This is the fifth edition of The Jobscape, our weekly round-up of news and opinion on the state of employment and job creation in India. In this edition, we look at how international trade creates jobs in India, how many ‘Australias’ of jobs India has to generate, our abysmal gender bias and job scams.
Job Creation News
Vive le France! French firms have signed agreements worth $200 million Euros in Maharashtra that have the potential to generate 3000 jobs. Maharashtra is minting jobs right now. IKEA plans to create 10,000 jobs, both directly and indirectly, in Maharashtra. And the global advisory firm KPMG is looking to hire 9000 employees in India.
Mobile phone manufacturing in India may create as many as 4.7 Million jobs by 2025. Indians buying more Chinese-made mobile phones may be good for Indian jobs as the phone manufacturers are investing in local manufacturing. Xiaomi has six manufacturing plants in India in partnership with Foxconn. Oppo is establishing two new manufacturing facilities in Uttar Pradesh, and Vivo employs more than 5000 people in its plant in Noida.
Travel and tourism in India has the potential to create 10 million new jobs in the next ten years. “Travel and tourism currently accounts for 9.6% of India’s GDP, 88% of which comes from domestic travel. It also supports 9.3% of the country’s total jobs and according to a 2018 economic impact report by World Travel & Tourism Council, it will support 52.3 million jobs in 2028 against 42.9 million currently.”
India’s police-to-people ratio of 150 police per 100,000 people is one of the lowest in the world. This has given rise to the private security industry which employs nearly 9 million people. The industry is registering an annual growth of 22% but it is currently facing a 30% manpower shortage.
The UK just made it easier for Indian nationals to get a job with the British military.
Finally, filed under “jobs we do not recommend” – in the UAE, potential terrorists fleeing India can get jihadi jobs.
The home ministry is looking for 1000 security assistants for the IB (intelligence bureau) and the Airports Authority of India is hiring for 64 junior assistant posts. We’re waiting to see how many Ph.D.’s apply.
Assam education minister, Siddharth Bhattacharya takes a stand against doling out jobs to victims of disasters and terrorist attacks. He avers “To give a job to someone’s son, we will have to snatch the job away from somebody. Many candidates may not be eligible for the job. I don’t have the courage to deprive an eligible candidate to give the job to the family of a victim.” This is a brave stance to take and I hope political pressures do not force the minister to go back on his word.

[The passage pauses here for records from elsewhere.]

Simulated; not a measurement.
{"formula": "Mn2Mo3O8", "space_group": "P6_3mc", "property": "relaxed structure and ground state", "method": {"name": "PBE", "program": "dft", "in_general": "The crystal is relaxed with density functional theory in a plane-wave PAW code, using PBE, a GGA functional, with spin. DFT starts from a learned potential's guess (PET-MAD or PET-OMat) where that lies near the starting structure, and from the starting structure too where the guess goes far. A few collinear magnetic orders are tried wherever a moment survives, and the relaxation keeps the starting symmetry unless such an order lowers it. All this is at 0 K, for perfectly ordered crystals, without zero-point energy, spin–orbit coupling, a Hubbard U or long-range dispersion forces."}, "structure": {"cell": {"a": 5.822, "c": 10.261}, "sites": [["Mn", "2b", "1/3", "2/3", 0], ["Mn", "2b", "1/3", "2/3", 0.4344], ["Mo", "6c", 0.1455, 0.8545, 0.7008], ["O", "2a", 0, 0, 0.063], ["O", "2b", "1/3", "2/3", 0.8031], ["O", "6c", 0.1644, 0.8356, 0.3167], ["O", "6c", 0.4884, 0.5116, 0.5889]], "relaxed_in": "PBE", "starting_structure": "a measured one from the Crystallography Open Database", "before_relaxation": {"space_group": "P6_3mc", "cell": {"a": 5.8, "c": 10.242}, "sites": [["Mn", "2b", "1/3", "2/3", 0], ["Mn", "2b", "1/3", "2/3", 0.4382], ["Mo", "6c", 0.1459, 0.8541, 0.702], ["O", "2a", 0, 0, 0.0642], ["O", "2b", "1/3", "2/3", 0.8036], ["O", "6c", 0.1646, 0.8354, 0.3166], ["O", "6c", 0.4874, 0.5126, 0.5918]]}}, "values": {"volume_Å3_per_atom": 11.58, "density_g_per_cm3": 5.8, "formation_energy_eV_per_atom": -1.788, "band_gap_eV": 0.69, "least_direct_gap_eV": 0.82, "magnetic_order": "ferrimagnetic", "net_spin_moment_μB_per_formula_unit": 0.0, "largest_atomic_spin_moment_μB": 3.94}, "measured": ["Measured at an unlisted temperature: a = 5.800 Å and c = 10.242 Å (Abe et al., Journal of Solid State Chemistry, 2009; COD 1563739). The relaxed volume is 0.9% larger. In the measured cell, the relaxed fractional coordinates put every atom within 0.03 Å of its measured place."], "notes_on_the_results": {"notes": ["Relaxed Mn₂Mo₃O₈: space group P6_3mc, 26 atoms in the primitive cell, 11.58 Å³ per atom, 5.80 g/cm³", "Neighbours: Mn1 has 4 O at 2.02 Å [MnO₄ tetrahedron, angles 101 to 117°]. Mn2 has 6 O (3 at 2.09 and 3 at 2.23 Å) [MnO₆ octahedron, angles 75 to 97°]. Mo has 6 O at 1.97 to 2.17 Å and 2 Mo at 2.54 Å [MoO₆ octahedron, angles 79 to 101°]. O1 has 3 Mo at 2.04 Å. O2 has 1 Mn at 2.02 Å and 3 Mo at 2.17 Å. O3 has 2 Mo at 1.97 Å and 1 Mn at 2.09 Å. O4 has 2 Mn at 2.02 and 2.23 Å and 2 Mo at 2.10 Å. The shortest Mn–Mo distance is 3.33 Å and Mn–Mn 3.43 Å.", "DFT ends in this structure both from the starting structure and from a learned potential's guess.", "Formation energy: −1.788 eV per atom, from α-Mn (space group I-43m, taken as ferrimagnetic, unlike the real metal), bcc Mo (space group Im-3m) and O₂ molecules.", "Magnetism: ferrimagnetic, with no net moment. Spins are opposed in all of the Mn1–Mn2 pairs at 3.43 Å and in all at 4.46 Å. The moments within atomic spheres, whose radii are about 0.4 of each atom's shortest bond and so grow with it, are Mn1 3.80, Mn2 −3.94, O2 0.03 μB.", "This is the lowest state found from 11 collinear starts. On the structure relaxed from parallel spins, rougher runs with fewer k-points give the states these energies in meV per Mn, by the share of pairs that are opposed: this order (all of Mn1–Mn2 at 3.44 Å, all at 4.43 Å and none of Mn1–Mn1 at 6.14 Å), −37; all of Mn1–Mn2 at 3.44 Å, none at 4.43 Å and all of Mn1–Mn1 at 6.14 Å, −34; 2/3 of Mn1–Mn2 at 3.44 Å, all at 4.43 Å and 1/3 of Mn1–Mn1 at 6.14 Å, −29; parallel, 0. With each relaxed and with the full k-points, this state lies 39 meV per Mn below parallel spins. The list leaves out further states, from −29 up.", "Band gap (PBE): 0.69 eV, from the top of the valence bands at M in the spin of the negative moments to the bottom of the conduction bands at M in the other. The least direct gap within one spin is 0.82 eV, at M."]}, "run_times": {"this_calculation": ["PBE single point, 14 runs (26 atoms, spin-polarised): from 17 s (75 k-points, light settings) to 68 s (192 k-points) on 4 vCPUs (AMD EPYC), summing to 7.3 min.", "PBE single point, 5 runs (spin-polarised): from 16 s (26 atoms, 196 k-points) to 72 s (52 atoms, 54 k-points, light settings) on 16 vCPUs, summing to 3.3 min.", "PBE relaxation, 5 runs (26 atoms, spin-polarised): from 9 s (75 k-points, 2 steps) to 2.0 min (144 k-points, 11 steps) on 16 vCPUs (AMD EPYC), summing to 3.1 min.", "PBE single point with band energies, 3 runs (26 atoms, 196 k-points, spin-polarised): from 21 s (bands at 17 k-points) to 82 s (bands at 61 k-points) on 16 vCPUs (AMD EPYC), summing to 2.1 min.", "Together these used 2.7 vCPU-hours."]}}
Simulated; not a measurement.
{"formula": "YNbAl4", "space_group": "F-43m", "property": "relaxed structure and formation energy", "method": {"name": "r²SCAN", "program": "dft", "known_error": "On alloys and other crystals with few anions or none in our tests, it missed measured formation enthalpies by 0.05 eV per atom and volumes by 1.5% on average. Its competing phases and elements may have used any of our builds. Put on one zero, their energies agreed within 0.13 meV per atom in nine of ten, but about one magnetic run in fifty ended in another state."}, "notes": ["A learned potential took the relaxation's first steps, and DFT finished it. No distortion of lower symmetry was looked for, except any that an order of spins or orbitals brings, so the crystal may be unstable against one.", "The hull is built from a list of measured and predicted phases of these elements, in the same method. Most of those were relaxed by a learned potential and then loosely by DFT, which in a few left the potential's cell as it was.", "In our tests the cohesive energies of 22 transition metals missed by 0.4 eV per atom on average, and a compound carries its elements' errors in proportion.", "The formation energy is relative to hcp Y (ferromagnetic in r²SCAN, unlike the real metal; the moments lower that metal by about 40 meV per Y atom), bcc Nb and fcc Al.", "Our list of phases has no other structure of this formula, so none was compared."], "caution": "Some of these results are doubtful; see the notes after them.", "values": {"formation_energy_eV_per_atom": -0.433, "energy_above_hull_meV_per_atom": 85, "cohesive_energy_eV_per_atom": 4.59, "band_gap_eV": 0.0, "states_at_fermi_level_per_eV_per_atom": 0.09, "unenhanced_sommerfeld_coefficient_mJ_per_K2_per_mol_of_atoms": 0.2, "density_g_per_cm3": 4.49, "volume_Å3_per_atom": 17.84, "magnetic_order": "none", "dimensions_of_bonding": 3, "is_polar": false, "nearest_neighbours_Å": {"Al–Al": 2.65, "Nb–Al": 3.12, "Y–Al": 3.13}, "neighbours": {"Y": "12 Al at 3.13 Å and 4 Nb at 3.26 Å", "Nb": "12 Al at 3.12 Å and 4 Y at 3.26 Å", "Al": "6 Al (3 at 2.65 and 3 at 2.68 Å), 3 Nb at 3.12 Å and 3 Y at 3.13 Å [icosahedron]"}, "lowest_mixture_of_other_formulas": [{"formula": "YAl2", "space_group": "Fd-3m", "share_of_atoms": 0.375, "formation_energy_eV_per_atom": -0.581, "structure_is_from": "the Materials Project"}, {"formula": "NbAl3", "space_group": "I4/mmm", "share_of_atoms": 0.333, "formation_energy_eV_per_atom": -0.481, "structure_is_from": "the Materials Project"}, {"formula": "YNb2Al4", "space_group": "I4/mmm", "share_of_atoms": 0.292, "formation_energy_eV_per_atom": -0.478, "structure_is_from": "Alexandria"}], "energy_above_that_mixture_meV_per_atom": 85}, "structure": {"cell": {"a": 7.537}, "sites": [["Y", "4a", 0, 0, 0], ["Nb", "4c", 0.25, 0.25, 0.25], ["Al", "16e", 0.6243, 0.6243, 0.6243]], "relaxed_in": "r²SCAN", "before_relaxation": {"source": "a calculated one from the Alexandria database", "space_group": "F-43m", "cell": {"a": 7.563}, "sites": [["Y", "4a", 0, 0, 0], ["Nb", "4c", 0.25, 0.25, 0.25], ["Al", "16e", 0.6244, 0.6244, 0.6244]]}}, "notes_on_the_results": {"notes": ["The states at the Fermi level are averaged over about 0.1 eV. Its bands overlap so little that this average may be what gives it most of them, so they and the Sommerfeld coefficient are only rough.", "No lower state came from starting with parallel or opposed spins.", "It has no gap, as the valence and conduction bands overlap, by at least 0.03 eV.", "Its bands, in r²SCAN, touch or overlap only slightly, and that functional can close a real gap."]}, "run_times": {"relaxation_and_ground_state": ["The learned potential PET-MAD, first guess at the structure, which DFT may not use (6 atoms): 14 s on 4 vCPUs (AMD EPYC).", "r²SCAN single point, 11 runs: from 4 s (6 atoms, 8×8×8 k-mesh) to 14 s (12 atoms, 256 k-points, spin-polarised, light settings) on 4 vCPUs, summing to 81 s.", "r²SCAN relaxation, 2 runs (6 atoms): 5 s (7×7×7 k-mesh, 2 steps) and 10 s (6×6×6 k-mesh, 5 steps) on 4 vCPUs.", "r²SCAN single point with band energies, 4 runs (6 atoms, 432 k-points): from 4 s (bands at 10 k-points) to 17 s (bands at 83 k-points) on 4 vCPUs, summing to 37 s.", "Together these used 9.8 vCPU-minutes."]}}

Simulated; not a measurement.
{"formula": "C16H28N2O10PtS4", "space_group": "P-1", "property": "electric field gradients and quadrupole couplings", "method": {"name": "r²SCAN+rVV10", "program": "dft", "known_error": "In our tests on 74 crystals, 83 quadrupole couplings of various elements lay typically 10% from the measured ones, and within 25% four times in five, though small ones can be far off."}, "notes": ["The gradients are for atoms at rest. Vzz is the tensor's principal value of largest size. A coupling is the size of eQVzz/h, for the isotope's tabulated quadrupole moment Q (Stone, IAEA, INDC(NDS)-0833, 2021). A site's number counts its element's sites in the structure's order.", "Spin–orbit coupling is left out, which can move the gradients at and beside Pt. In our tests it moved some heavy elements' by next to nothing, and Bi's in Bi₂Se₃ by over half.", "Our tests had no ²H, and no ¹⁴N in a molecule. Where water or a CH₃, NH₃ or NH₄ group turns, a measured coupling is an average, and can be far smaller.", "The remaining notes are on the crystal's structure and ground state.", "With spin–orbit coupling a gap in r²SCAN+rVV10 is usually too narrow, so it needn't be nearer the real one than the gap without."], "caution": "Some of these results are doubtful; see the notes after them.", "values": {"sites": {"N": {"Vzz_1e21_V_per_m2": -2.42, "asymmetry": 0.98, "isotope": "14N", "quadrupole_coupling_size_MHz": 1.2, "highest_NQR_line_MHz": 1.19}, "H1": {"Vzz_1e21_V_per_m2": 3.8, "asymmetry": 0.11, "isotope": "2H", "quadrupole_coupling_size_MHz": 0.263, "highest_NQR_line_MHz": 0.204}, "H2": {"Vzz_1e21_V_per_m2": 2.68, "asymmetry": 0.03, "isotope": "2H", "quadrupole_coupling_size_MHz": 0.185, "highest_NQR_line_MHz": 0.14}, "H3": {"Vzz_1e21_V_per_m2": 2.63, "asymmetry": 0.07, "isotope": "2H", "quadrupole_coupling_size_MHz": 0.182, "highest_NQR_line_MHz": 0.139}, "H4": {"Vzz_1e21_V_per_m2": 2.8, "asymmetry": 0.07, "isotope": "2H", "quadrupole_coupling_size_MHz": 0.193, "highest_NQR_line_MHz": 0.148}, "H5": {"Vzz_1e21_V_per_m2": 2.81, "asymmetry": 0.02, "isotope": "2H", "quadrupole_coupling_size_MHz": 0.194, "highest_NQR_line_MHz": 0.147}, "H6": {"Vzz_1e21_V_per_m2": 2.66, "asymmetry": 0.02, "isotope": "2H", "quadrupole_coupling_size_MHz": 0.184, "highest_NQR_line_MHz": 0.139}, "H7": {"Vzz_1e21_V_per_m2": 2.76, "asymmetry": 0.03, "isotope": "2H", "quadrupole_coupling_size_MHz": 0.191, "highest_NQR_line_MHz": 0.145}, "H8": {"Vzz_1e21_V_per_m2": 3.64, "asymmetry": 0.12, "isotope": "2H", "quadrupole_coupling_size_MHz": 0.251, "highest_NQR_line_MHz": 0.196}, "H9": {"Vzz_1e21_V_per_m2": 2.61, "asymmetry": 0.05, "isotope": "2H", "quadrupole_coupling_size_MHz": 0.181, "highest_NQR_line_MHz": 0.138}, "H10": {"Vzz_1e21_V_per_m2": 2.35, "asymmetry": 0.04, "isotope": "2H", "quadrupole_coupling_size_MHz": 0.162, "highest_NQR_line_MHz": 0.123}, "H11": {"Vzz_1e21_V_per_m2": 2.17, "asymmetry": 0.16, "isotope": "2H", "quadrupole_coupling_size_MHz": 0.15, "highest_NQR_line_MHz": 0.119}, "H12": {"Vzz_1e21_V_per_m2": 2.7, "asymmetry": 0.05, "isotope": "2H", "quadrupole_coupling_size_MHz": 0.187, "highest_NQR_line_MHz": 0.143}, "H13": {"Vzz_1e21_V_per_m2": 2.59, "asymmetry": 0.01, "isotope": "2H", "quadrupole_coupling_size_MHz": 0.179, "highest_NQR_line_MHz": 0.135}, "H14": {"Vzz_1e21_V_per_m2": 2.6, "asymmetry": 0.06, "isotope": "2H", "quadrupole_coupling_size_MHz": 0.18, "highest_NQR_line_MHz": 0.138}, "Pt": {"Vzz_1e21_V_per_m2": null}, "C1": {"Vzz_1e21_V_per_m2": -0.66, "asymmetry": 0.88}, "C2": {"Vzz_1e21_V_per_m2": 3.67, "asymmetry": 0.16}, "C3": {"Vzz_1e21_V_per_m2": 1.06, "asymmetry": 0.88}, "C4": {"Vzz_1e21_V_per_m2": 3.42, "asymmetry": 0.19}, "C5": {"Vzz_1e21_V_per_m2": 0.59, "asymmetry": 0.7}, "C6": {"Vzz_1e21_V_per_m2": 3.35, "asymmetry": 0.16}, "C7": {"Vzz_1e21_V_per_m2": 3.91, "asymmetry": 0.75}, "C8": {"Vzz_1e21_V_per_m2": 3.68, "asymmetry": 0.3}, "O1": {"Vzz_1e21_V_per_m2": -13.9, "asymmetry": 0.78, "isotope": "17O", "quadrupole_coupling_size_MHz": 8.63, "highest_NQR_line_MHz": 2.37}, "O2": {"Vzz_1e21_V_per_m2": -14.9, "asymmetry": 0.16, "isotope": "17O", "quadrupole_coupling_size_MHz": 9.24, "highest_NQR_line_MHz": 2.76}, "O3": {"Vzz_1e21_V_per_m2": -13.5, "asymmetry": 0.19, "isotope": "17O", "quadrupole_coupling_size_MHz": 8.35, "highest_NQR_line_MHz": 2.49}, "O4": {"Vzz_1e21_V_per_m2": -13.3, "asymmetry": 0.27, "isotope": "17O", "quadrupole_coupling_size_MHz": 8.2, "highest_NQR_line_MHz": 2.43}, "O5": {"Vzz_1e21_V_per_m2": 12.4, "asymmetry": 0.12, "isotope": "17O", "quadrupole_coupling_size_MHz": 7.67, "highest_NQR_line_MHz": 2.29}, "S1": {"Vzz_1e21_V_per_m2": 13.7, "asymmetry": 0.2, "isotope": "33S", "quadrupole_coupling_size_MHz": 23.0, "highest_NQR_line_MHz": 11.6}, "S2": {"Vzz_1e21_V_per_m2": 13.3, "asymmetry": 0.18, "isotope": "33S", "quadrupole_coupling_size_MHz": 22.4, "highest_NQR_line_MHz": 11.2}}}, "structure": {"cell": {"a": 6.114, "b": 8.314, "c": 12.527, "alpha": 103.74, "beta": 95.8, "gamma": 108.72}, "sites": [["N", "2i", 0.2689, 0.367, 0.817], ["H", "2i", -0.0125, 0.3425, 0.3591], ["H", "2i", -0.018, 0.0557, 0.6707], ["H", "2i", 0.0051, 0.44, 0.7461], ["H", "2i", 0.0894, 0.7202, 0.1804], ["H", "2i", 0.0951, 0.1354, 0.4961], ["H", "2i", 0.11, 0.3534, 0.5566], ["H", "2i", 0.218, 0.8638, 0.388], ["H", "2i", 0.2178, 0.8278, 0.7215], ["H", "2i", 0.2934, 0.2597, 0.8377], ["H", "2i", 0.309, 0.4664, 0.8924], ["H", "2i", 0.3491, 0.7411, 0.5783], ["H", "2i", 0.3837, 0.5416, 0.2064], ["H", "2i", 0.4049, 0.1657, 0.6496], ["H", "2i", 0.428, 0.5497, 0.7328], ["Pt", "1a", 0, 0, 0], ["C", "2i", 0.0348, 0.8259, 0.3478], ["C", "2i", 0.021, 0.3196, 0.7607], ["C", "2i", 0.1316, 0.2368, 0.5755], ["C", "2i", 0.3127, 0.7604, 0.0262], ["C", "2i", 0.3865, 0.2861, 0.6347], ["C", "2i", 0.4339, 0.9304, 0.1234], ["C", "2i", 0.4394, 0.6551, 0.4382], ["C", "2i", 0.4416, 0.428, 0.7458], ["O", "2i", 0.1821, 0.7155, 0.6643], ["O", "2i", 0.2832, 0.5091, 0.4116], ["O", "2i", 0.4023, 0.6456, 0.0149], ["O", "2i", 0.3851, 0.0578, 0.8159], ["O", "2i", 0.4724, 0.7795, 0.5317], ["S", "2i", 0.0548, 0.7345, 0.9436], ["S", "2i", 0.3103, 0.0901, 0.1463]], "relaxed_in": "r²SCAN+rVV10", "starting_structure": "a measured one from the Crystallography Open Database"}, "ground_state": {"method": "r²SCAN+rVV10", "program": "dft", "energy_above_hull_meV_per_atom": 131, "magnetic_order": "none"}, "notes_on_the_results": {"notes": ["In 10²¹ V/m², Vzz comes out as +14.8 (asymmetry 0.20) at Pt. That isn't given as a value, since it's what is left of large parts that cancel, on which our codes have disagreed.", "By Löwdin's projections, N's p orbital along the axis of Vzz holds 1.42 electrons, and the two across it 1.27 each on average. These counts move charge from anions to cations, so they compare only between sites with like neighbours, and to about 0.03 electron. In our tests an imbalance of under 0.2 electron followed the gradient poorly.", "Where the asymmetry is near 1, Vzz's sign and axis say little.", "The remaining notes are on the crystal's structure and ground state.", "Its volume ends 5% smaller than in the measured structure from which it began. The calculation leaves out thermal and zero-point expansion.", "In our tests on crystals of molecules, so narrow a gap in r²SCAN+rVV10 was typically 25 to 40% narrower than HSE06's."]}, "run_times": {"this_property": ["r²SCAN+rVV10 single point with electric field gradients (61 atoms, 80 k-points): 35 s on 16 vCPUs (Intel Xeon).", "r²SCAN+rVV10 single point (61 atoms, 80 k-points): 37 s on 16 vCPUs (AMD EPYC).", "Together these used 19 vCPU-minutes."]}}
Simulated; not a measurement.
{"formula": "Mg2TeS", "space_group": "R3m", "property": "Seebeck coefficient against doping and temperature", "of": {"carriers": "electrons"}, "method": {"name": "Boltzmann equation at a constant relaxation time, on r²SCAN's bands with spin–orbit coupling and without rVV10", "program": "The DFT code and BoltzTraP2 26.3.1", "known_error": "In our only tests with gaps over 1 eV in r²SCAN, on three oxides and TiCoSb, whose gaps reach 2.2 eV, it fell short of all 14 measured coefficients, typically by a third."}, "notes": ["BoltzTraP2 interpolated the bands from 128 k-points that symmetry leaves distinct, and misses further points near the edges by about 1 meV.", "Each mass is that of one parabolic band with as many electrons and the same conductivity or Seebeck coefficient.", "The values without an axis are for grains of all orientations side by side.", "While one sign of carrier conducts, the coefficient depends on how the relaxation time changes with energy, and not on its length. The second set of values has scattering in proportion to the density of states, which in doped crystals missed measurements by more, nearly always falling short, and sometimes had the wrong sign.", "Doping only moves the Fermi level in the static crystal's bands, which is crude at 10²¹ per cm³. Phonon drag and polarons are left out, and whether the crystal can be so doped or so heated isn't calculated.", "The remaining notes are on the crystal's structure and ground state.", "The gap in r²SCAN+rVV10 is typically 20 to 30% too narrow, by our tests.", "With spin–orbit coupling a gap in r²SCAN+rVV10 is usually too narrow, so it needn't be nearer the real one than the gap without."], "caution": "Some of these results are doubtful; see the notes after them.", "values": {"net_doping_per_cm3": [1e+18, 1e+19, 1e+20, 1e+21], "seebeck_coefficient_microvolt_per_K": {"300 K": [-323, -144, -39, null], "600 K": [-414, -223, -78, null], "900 K": [-472, -278, -120, null]}, "seebeck_coefficient_with_scattering_by_density_of_states_microvolt_per_K": {"300 K": [-273, -105, -20, null], "600 K": [-362, -175, -40, null], "900 K": [-413, -220, -60, null]}, "seebeck_coefficient_by_axis_microvolt_per_K": {"a": {"300 K": [-323, -144, -39, null], "600 K": [-414, -224, -79, null], "900 K": [-473, -279, -121, null]}, "c": {"300 K": [-323, -144, -39, null], "600 K": [-414, -223, -77, null], "900 K": [-471, -277, -118, null]}}, "conductivity_over_relaxation_time_1e18_per_ohm_m_s": {"300 K": [0.1, 1.0, 8.8, null], "600 K": [0.098, 0.97, 8.6, null], "900 K": [0.093, 0.92, 8.3, null]}, "conductivity_over_relaxation_time_by_axis_1e18_per_ohm_m_s": {"a": {"300 K": [0.097, 0.95, 8.3, null], "600 K": [0.092, 0.91, 8.1, null], "900 K": [0.088, 0.87, 7.9, null]}, "c": {"300 K": [0.12, 1.1, 9.8, null], "600 K": [0.11, 1.1, 9.6, null], "900 K": [0.1, 1.0, 9.3, null]}}, "undoped_seebeck_coefficient_microvolt_per_K": {"900 K": -461}, "undoped_seebeck_coefficient_with_scattering_by_density_of_states_microvolt_per_K": {"900 K": -966}, "undoped_seebeck_coefficient_by_axis_microvolt_per_K": {"a": {"900 K": -213}, "c": {"900 K": -1136}}, "undoped_conductivity_over_relaxation_time_1e18_per_ohm_m_s": {"900 K": 4.9e-05}, "undoped_conductivity_over_relaxation_time_by_axis_1e18_per_ohm_m_s": {"a": {"900 K": 5.3e-05}, "c": {"900 K": 3.9e-05}}, "undoped_carriers_of_each_sign_per_cm3": {"900 K": 380000000000000.0}, "fermi_level_above_the_conduction_band_bottom_eV": {"300 K": [-0.03, 0.05, 0.27, null], "600 K": [-0.12, 0.02, 0.26, null], "900 K": [-0.23, -0.04, 0.24, null]}, "conductivity_mass_in_electron_masses": {"300 K": [0.27, 0.28, 0.32, null], "600 K": [0.29, 0.29, 0.33, null], "900 K": [0.3, 0.31, 0.34, null]}, "seebeck_mass_in_electron_masses": {"300 K": [0.26, 0.27, 0.28, null], "600 K": [0.27, 0.27, 0.29, null], "900 K": [0.28, 0.29, 0.32, null]}, "highest_power_factor_over_relaxation_time_1e10_W_per_m_K2_s": {"300 K": 2.1, "600 K": 8.7, "900 K": 22}, "doping_at_that_power_factor_per_cm3": {"300 K": 1e+19, "600 K": 3e+20, "900 K": 4e+20}, "seebeck_coefficient_at_that_power_factor_microvolt_per_K": {"300 K": -131, "600 K": -61, "900 K": -92}, "with_a_coefficient_of_at_least_100_microvolt_per_K": {"highest_power_factor_over_relaxation_time_1e10_W_per_m_K2_s": {"600 K": 5.8, "900 K": 14}, "doping_at_that_power_factor_per_cm3": {"600 K": 4e+19, "900 K": 2e+20}, "seebeck_coefficient_at_that_power_factor_microvolt_per_K": {"600 K": -132, "900 K": -100}}, "gap_of_these_bands_eV": 1.84}, "structure": {"cell": {"a": 4.26, "c": 21.056}, "sites": [["Mg", "3a", 0, 0, 0], ["Mg", "3a", 0, 0, 0.4805], ["Te", "3a", 0, 0, 0.6124], ["S", "3a", 0, 0, 0.1159]], "relaxed_in": "r²SCAN+rVV10", "starting_structure": "a calculated one from the Materials Project"}, "ground_state": {"method": "r²SCAN+rVV10", "program": "dft", "energy_above_hull_meV_per_atom": 97, "magnetic_order": "none"}, "notes_on_the_results": {"notes": ["The bands have a gap of 1.84 eV, against a gap of 2.11 eV without spin–orbit coupling.", "Within 0.3 eV of their bottom, the conduction bands have minima at Γ (one valley).", "The undoped values hang on the gap, and the coefficient above all on the assumption that electrons and holes have the same relaxation time. At 900 K they hold only for a perfect crystal, since a real one's defects can outnumber so few carriers. At 900 K the coefficient can be tens of μV/K off, since the sums count no state over 18 kT from the Fermi level. At 300 and 600 K the gap is too wide for the sums to give them.", "A null Seebeck coefficient at one doping is where the Fermi level would lie over 0.5 eV beyond the gap, which wasn't calculated.", "The highest power factor is sought among the dopings of 10¹⁷ to 10²¹ per cm³ that give the coefficient the carriers' own sign, and leave the Fermi level within 0.5 eV of the gap. At 600 and 900 K it is still rising at one of those limits. At 600 and 900 K its coefficient is under 100 μV/K in size, so the carriers' own conduction of heat would leave a poor thermoelectric.", "The remaining notes are on the crystal's structure and ground state.", "Another structure of this formula, one from Alexandria in space group I-42d, lies 42 meV per atom below the crystal."]}, "run_times": {"this_property": ["r²SCAN single point, 2 runs (4 atoms): 5 s (108 k-points) and 6 s (392 k-points) on 4 vCPUs (AMD EPYC).", "r²SCAN single point with band energies, 2 runs (4 atoms, 108 k-points): 7 s (bands at 3 k-points) and 8 s (bands at 68 k-points) on 4 vCPUs (AMD EPYC).", "r²SCAN+SOC single point with band energies, 3 runs (4 atoms, 108 k-points): from 28 s (bands at 47 k-points) to 34 s (bands at 61 k-points) on 4 vCPUs (Intel Xeon), summing to 91 s.", "BoltzTraP2, band interpolation and Boltzmann transport (4 atoms, 6 bands, 128 irreducible k-points): 5 s on 4 vCPUs (AMD EPYC).", "BoltzTraP2, band interpolation and search for valleys (4 atoms, 6 bands, 128 irreducible k-points): 3 s on 4 vCPUs (Intel Xeon).", "Together these used 8.3 vCPU-minutes."]}}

For some reason or another, Australia generally pops up in Indian statistics. For example, India’s population used to grow by the size of 1 Australia a year. And by 2027, India has to create the jobs equivalent of five Australias!
However, it doesn’t even seem like one Australia’s worth of jobs have been created. The Democratic Youth Federation of India (the communist party’s youth wing, although they claim to be independent) organized a rally in New Delhi, asking the PM “Where is my job, Mr. Modi?” Youth from 23 states attended the rally. Agricultural jobs are so scarce in Punjab that youth are willing to pay a high price and risk a lot to get into Greece, illegally. Madhya Pradesh has 24 lakh educated youth who are still unemployed.
A new report published by PwC pegs the number of jobs India needs to 100 Million by 2026.
The Gender Gap
London’s Financial Times describes the reasons behind India’s low female labour participation rate, which at 27% is roughly on par with deeply conservative Arab states.
The gender gap in Indian formal sector jobs is pervasive across industries and worse than the global average across the board. Even in areas which are globally women dominated like education, healthcare, and non-profits, men outnumber women in India.
(Chart source: Hindustan Times)
The #MeToo movement has notched up many successes, and perhaps made the workplace safer for women. However, in Madhya Pradesh, nine women were fired for filing sexual harassment complaints against the local All India Radio station’s assistant director, Ratnakar Bharti. Mr Bharti is still on the job.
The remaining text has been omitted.